TASK REQUIREMENTS: Please write out each entry below exactly as it appears.

SUPPLIED RECORDS:
━━━

Computed properties of Sr2SnO3F2 (P4/nmm)

This crystal was built from Sr2TiO3F2 (P4/nmm) by replacing Ti by Sn.

The geometry is from r2SCAN (our DFT code, 500 eV cutoff) under symmetry constraints. Single-point runs followed with the hybrid HSE06 (VASP). Values from PBEsol (our DFT code) follow a separate relaxation.

Computing times, on virtual CPUs of a shared AMD EPYC server
Method | k-points | One run
r2SCAN (our DFT code) | 6×6×2 | 53 s on 1 CPU
PBEsol (our DFT code) | 6×6×2 | 38 s on 1 CPU
HLE17 (VASP) | 6×6×2 | not given
r2SCAN (our DFT code, second run) | 6×6×2 | 36 s on 1 CPU
HISS (our DFT code) | 4×4×1 | 82 s on 1 CPU
HSE06 (VASP) | 4×4×1 | not given
One run is the wall time to compute the 16-atom cell from scratch, at fixed geometry with those k-points, plus any analysis of its bands, orbitals and charges, which differs between methods.

The crystal is tetragonal (P4/nmm). Its primitive cell in fractional coordinates:
a, b, c = 3.82, 3.82, 16.686 Å; α, β, γ = 90°, 90°, 90°
O 0.5 0 0.8517
O 0 0.5 0.1483
O 0 0 0.307
O 0.5 0.5 0.693
O 0.5 0.5 0.307
O 0 0 0.693
F 0 0 0
F 0.5 0.5 0
F 0.5 0 0.5529
F 0 0.5 0.4471
Sn 0.5 0 0.7352
Sn 0 0.5 0.2648
Sr 0.5 0 0.0899
Sr 0 0.5 0.9101
Sr 0.5 0 0.4032
Sr 0 0.5 0.5968

Sn has 5 O at 1.94 to 2.04 Å.

Band gap (eV): r2SCAN gives 2.43, HSE06 gives 3.50, PBEsol gives 1.76
Formation energy (eV/atom): r2SCAN gives −3.019, PBEsol gives −2.818
Volume per atom (Å³): r2SCAN gives 15.22, PBEsol gives 15.07
Bulk modulus (GPa): PBEsol gives 87
Harmonic-mean electron mass (m_e): r2SCAN gives 0.404, PBEsol gives 0.379
Harmonic-mean hole mass (m_e): r2SCAN gives 1.42, PBEsol gives 1.41

In r2SCAN the gap is indirect; the valence edge is mainly O p. The hybrid HISS in our DFT code disagrees on the band gap, giving 4.49 eV.

At 0 K, r2SCAN finds no imaginary vibration at the zone centre.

━━━

SOLUTION FOR THIS TASK:
Computed properties of Sr2SnO3F2 (P4/nmm)

This crystal was built from Sr2TiO3F2 (P4/nmm) by replacing Ti by Sn.

The geometry is from r2SCAN (our DFT code, 500 eV cutoff) under symmetry constraints. Single-point runs followed with the hybrid HSE06 (VASP). Values from PBEsol (our DFT code) follow a separate relaxation.

Computing times, on virtual CPUs of a shared AMD EPYC server
Method | k-points | One run
r2SCAN (our DFT code) | 6×6×2 | 53 s on 1 CPU
PBEsol (our DFT code) | 6×6×2 | 38 s on 1 CPU
HLE17 (VASP) | 6×6×2 | not given
r2SCAN (our DFT code, second run) | 6×6×2 | 36 s on 1 CPU
HISS (our DFT code) | 4×4×1 | 82 s on 1 CPU
HSE06 (VASP) | 4×4×1 | not given
One run is the wall time to compute the 16-atom cell from scratch, at fixed geometry with those k-points, plus any analysis of its bands, orbitals and charges, which differs between methods.

The crystal is tetragonal (P4/nmm). Its primitive cell in fractional coordinates:
a, b, c = 3.82, 3.82, 16.686 Å; α, β, γ = 90°, 90°, 90°
O 0.5 0 0.8517
O 0 0.5 0.1483
O 0 0 0.307
O 0.5 0.5 0.693
O 0.5 0.5 0.307
O 0 0 0.693
F 0 0 0
F 0.5 0.5 0
F 0.5 0 0.5529
F 0 0.5 0.4471
Sn 0.5 0 0.7352
Sn 0 0.5 0.2648
Sr 0.5 0 0.0899
Sr 0 0.5 0.9101
Sr 0.5 0 0.4032
Sr 0 0.5 0.5968

Sn has 5 O at 1.94 to 2.04 Å.

Band gap (eV): r2SCAN gives 2.43, HSE06 gives 3.50, PBEsol gives 1.76
Formation energy (eV/atom): r2SCAN gives −3.019, PBEsol gives −2.818
Volume per atom (Å³): r2SCAN gives 15.22, PBEsol gives 15.07
Bulk modulus (GPa): PBEsol gives 87
Harmonic-mean electron mass (m_e): r2SCAN gives 0.404, PBEsol gives 0.379
Harmonic-mean hole mass (m_e): r2SCAN gives 1.42, PBEsol gives 1.41

In r2SCAN the gap is indirect; the valence edge is mainly O p. The hybrid HISS in our DFT code disagrees on the band gap, giving 4.49 eV.

At 0 K, r2SCAN finds no imaginary vibration at the zone centre.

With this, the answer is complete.